These days he is chief executive officer of Bermuda’s Brazilian Football School (BBFS) in Bermuda and coaches a special after school programme that allows middle schoolers to play football safely and learn valuable life skills at the same time. The eight-week programme was piloted at the Whitney Institute, went to Dellwood Middle School and starts back at Whitney on Monday.

Teachers select students with good academic standing and behaviour to be part of it. Students don’t have to be fantastic football players to join, they just have to have an interest in and enjoyment of the game.

“Our programmes are based on using football to teach life skills,” said Mr Blankendal. “Our primary focus is to engage with youth and to show them through football they can achieve and reach their goals in a healthy setting. Some of the advantages of football are that you get to meet a lot of people. You learn about teamwork. Even though as a young child you are not focusing on that, you are always playing with others. You accept wins and losses and you find out a lot about yourself whether it is leadership, or even the pain barrier. You find out if you like football, or you really love it.”
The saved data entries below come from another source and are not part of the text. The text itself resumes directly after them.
Computed values

Crystal & Space group & System & Theory & Result \\
\hline
ScAl$_{7}$N$_{8}$ & Cm & chlorine incorporated on the nitrogen sublattice, an ordered alloy, on the 2a site with 4 Al neighbours at a mean 1.94 Å & DD-RSH-CAM & Cl–Al nearest-neighbour bond length for charge +2 2.34 angstrom; chlorine displacement from the lattice site in the +2 charge state 0.07 angstrom; Cl–Al nearest-neighbour bond length for charge 0 2.20 angstrom; chlorine displacement from the lattice site in the 0 charge state 0.72 angstrom; Cl–Al nearest-neighbour bond length for charge -1 2.15 angstrom; chlorine displacement from the lattice site in the -1 charge state 0.81 angstrom \\
α-Al$_{2}$O$_{3}$ & - & chlorine incorporated on the oxygen sublattice & DD-RSH-CAM & Cl–Al nearest-neighbour bond length for charge +1 2.13 angstrom; chlorine displacement from the lattice site in the +1 charge state 0.15 angstrom; Cl–Al nearest-neighbour bond length for charge -1 2.14 angstrom; chlorine displacement from the lattice site in the -1 charge state 0.15 angstrom \\
B3 AlSb & - & chlorine incorporated on the antimony sublattice & r²SCAN+rVV10 & Cl–Al nearest-neighbour bond length for charge 0 2.39 angstrom; chlorine displacement from the lattice site in the 0 charge state 1.09 angstrom; Cl–Al nearest-neighbour bond length for charge -2 2.18 angstrom; chlorine displacement from the lattice site in the -2 charge state 1.50 angstrom \\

amorphous InGaZnO4 with 6.9 OH per nm², C atom (bonded to 2 O, and to O of the surface) of intact adsorbed CO2, coverage 0.86 per nm² | PBEsol ΔSCF on r2SCAN+rVV10 geometries (remark: its lab check passed, but had no case like this; one small patch, and a learned potential made the glass; the surface is metastable, as it has a lower form; at best metastable, as a reacted form is lower; a bond of the surface opens) | core-level C 1s binding energy (from the vacuum level of the adsorbate-free surface, calibrated to one measured line): 294.00 eV
tBuNH2 adsorbed on α-cristobalite SiO2(101) with 4.9 single silanols per nm², coverage 0.61 per nm², intact | HSE06-D3//r2SCAN+rVV10 (remark: the same calculation in r2SCAN+rVV10 missed its lab check) | adsorption energy (negative if bound): -0.98 eV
First-principles data

compound; space group; case; functional; remark; top zone-centre optical mode [1/cm]
FeNi2S4; C2/m; on the lattice of FeNi2Se4; SevenNet-0 (machine-learned potential); without LO-TO splitting; 302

Calculated properties

formula & space group & system & method & result & experimental value \\
\hline
3C-SiC & - & -1% uniaxial strain along [001] & HSE06 & calculated band gap 2.18 eV & unstrained SiC (F-43m): band gap 2.42 eV (2 K) \\
zinc blende GaSb & F-43m, No. 216 & +0.75% uniaxial strain along [111] & r2SCAN & energy relative to the unstrained cell 0.428 meV/atom; uniaxial stress, positive in tension 0.717 GPa & - \\
zinc-blende BeS & F-43m & at 6 GPa & LDA & calculated band gap 2.78 eV & BeS (F-43m) at ambient pressure: band gap 5.5 eV \\
normal spinel Mg$_{2}$SnO$_{4}$ & Fd-3m, No. 227 & - & PBEsol & volume 11.3 Å³/atom & - \\
wurtzite AlN & - & +1% biaxial strain in the (10-10) plane, other dimensions held & PBE+D3(BJ) & mean electron mass 0.31 m_e & - \\
Ge1 Si3 W2 & P4mm, No. 99 & - & PBE & density of states within about 0.2 eV of the Fermi level 0.124 states/eV per atom & - \\
GaBP2 & R3m & +4.5% uniaxial strain along [11-20] & PET-MAD-S 1.6 (machine-learned potential) & energy relative to the unstrained cell 16.84 meV/atom; uniaxial stress, positive in tension 7.500 GPa & - \\
chalcopyrite LiGaTe2 & I-42d & at 0.5 GPa & LDA & mean electron mass 0.45 m_e & - \\
wurtzite BP & P63mc & +2% uniaxial strain along [0001] & PBEsol & mean transverse strain -0.109 % & - \\
ScAgSe2 & P-3m1 & +1.5% biaxial strain in the (0001) plane, other dimensions held & GLLB-SC & hole mass (harmonic mean over directions) 0.313 m_e & - \\
Zn2SeTe & P-4m2 & +2% uniaxial strain along [001] & PBEsol & mean transverse strain -0.718 % & - \\
zinc blende ZnSe & - & - & PBEsol & shear modulus (Hill average) 28.71 GPa; Young's modulus (Hill average) 75.19 GPa; energy relative to the wurtzite structure -4.43 meV/atom; Poisson's ratio (Hill average) 0.309; longitudinal speed of sound in a polycrystal 4.401 km/s & shear modulus 28.9 GPa (polycrystal, ultrasonic pulse-echo overlap), Young's modulus 67 GPa (zincblende), Poisson's ratio 0.28 (sphalerite, CVD material), longitudinal speed of sound 4.27 km/s (298 K) \\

Simulation summary

Task: estimate the optB88-vdW result for trigonal Mg3SSeTe (P3m1).
Answer: calculated band gap 1.59 eV

Task: estimate the PBEsol0 result for Ge_Ga in monoclinic ordered Al1.5Ga0.5O3 (Cm) (1-in-4 replacement).
Answer: calculated widest gap near the Fermi level 3.246 eV, calculated gap between filled and empty levels 1.716 eV, net spin moment of the cell 1 μB and largest spin moment on one atom 0.214 μB
In the lab, Al1.5Ga0.5O3 (alloy, R-3c) shows a band gap of 7.88 eV (film, XPS energy-loss onset).

Q: What does PET-OMat-S (machine-learned potential) give for a neutral Li vacancy in LiCu3 (I4/mmm) (32-atom cell, Li-rich)?
A: The formation energy is 1.32 eV.

Task: estimate the PBE result for W_Zr (site 2 of 2) in monoclinic ordered Hf0.25Zr0.5Ti0.25N (P2/m) (1-in-8 replacement) (remark: doubtful: it includes the strain energy of another functional's geometry).
Answer: substitution energy 3.47 eV

Q: What does PET-MAD-S 1.6 (machine-learned potential) give for hexagonal Hf3Sb (P63/mmc)?
A: The volume is 21.3 Å³ per atom.

Task: estimate the revPBE result for neutral Mg_Ge in rhombohedral ordered MgGe0.5Si0.5O3 (R3) (supercell of 40 atoms).
Answer: net spin moment of the cell 2 μB and largest spin moment on one atom 0.178 μB

Q: What does rigid-ion Morse (force field) give for MgSiO3 (C2/m)?
A: The volume is 9.5 Å³ per atom.
When MgSiO3 (Pbca) is measured, the volume is 10.39 Å³/atom (diffraction).

Q: What does PBEsol give for trigonal Ti4Al2CN (P-3m1)?
A: The lattice constant a is 3.004 Å, the lattice constant c is 13.55 Å, the density is 4.256 g/cm³, the mean distance to the nearest neighbour is 2.263 Å and the shortest distance between two atoms is 2.069 Å.
In the lab, Ti2AlC0.5N0.5 (alloy, hexagonal, P63/mmc) shows a density of 4.2 g/cm³ (polycrystal, experimental density).

Task: estimate the PBE result for monoclinic ScTaO4 (C2/m).
Answer: calculated smallest direct gap 4.147 eV

Q: What does r2SCAN give for neutral Si_Ni (next to 2 Co, 4 Ge, 2 Ni and 2 Si) in monoclinic CoNi3SiGe3 (Pm) (supercell of 32 atoms)?
A: The density of states within about 0.4 eV of the Fermi level is 0.347 states/eV per atom.

Q: What does LDA give for orthorhombic FeNiB2 (Pmn21) (remark: doubtful: it includes the strain energy of another functional's geometry)?
A: The formation energy is -0.38 eV per atom.

Q: What does LDA give for As_Te in a sheet of TiSTe (1-in-12 replacement) (remark: doubtful)?
A: The work function is 5.32 eV.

T S D’Nye-Jha Sharrieff-Hayward, 12, a Whitney Institute Middle School student, said he joined the programme because he thought it would be a good experience.

“The differences between the BBFS life skills programme and my club team sessions, is that with my club team, Hamilton Parish, we basically prepare for our upcoming games as opposed to the BBFS where we concentrate on skills and ball control. What I enjoyed about this programme most was the strictness of my coaches and how they are always serious and passionate about our progress.”

He said he gained a better understanding of football and also learned about the benefits of living a drug free life, on and off the football field.

Another student, Nathan Bridges, 12, said he joined BBFS in November 2009 because he loved football and wanted to be a better player. He begged his parents to sign him up.

“I didn’t think I was very good at the time and I wanted to get better and play my best for my football team,” he said. “Since joining I have gotten better and better at football and my confidence has also gotten better.”

The BBFS was founded in 2008 by Dennis Brown and Dr Lew Simmons. Mr Brown is the coach for the Devonshire Cougars football team. Mr Blankendal joined the year the BBFS was founded and was brought in to develop the concept into an islandwide programme with international partners. In the after school programme he coaches the youngest participants and also a girls’ group. About one third of participants are female. Mr Brown coaches the older boys.

“The buzz words these days are life skills,” said Mr Blankendal. “We believe we are a true testament to that as this is not a one-off event. We have been around for about four years now. With the support of HSBC Bank Bermuda Limited we have been able to standardise the documents we provide to schools, children and parents. As of late we have been able to work with the mentoring organisation, YouthNet who have a sports mentoring programme and handbook. We use their manuals with the students. The students like having something tangible to look at.”

The programme focuses on important topics such as nutrition, decision making, discipline and other things.

“If the topic is decision making then we base the practical training session on decision making, whether it is two players against three, which pass you make,” said Mr Blankendal. “We tie everything into decision making without directly focusing on the life skills at that moment. At the end of the session we take ten to 12 minutes and everyone sits down and we focus on the session itself, and then we transfer the idea of “decision making” to waking up in the morning, going to school, preparing for examinations, how you treat others, that sort of thing.”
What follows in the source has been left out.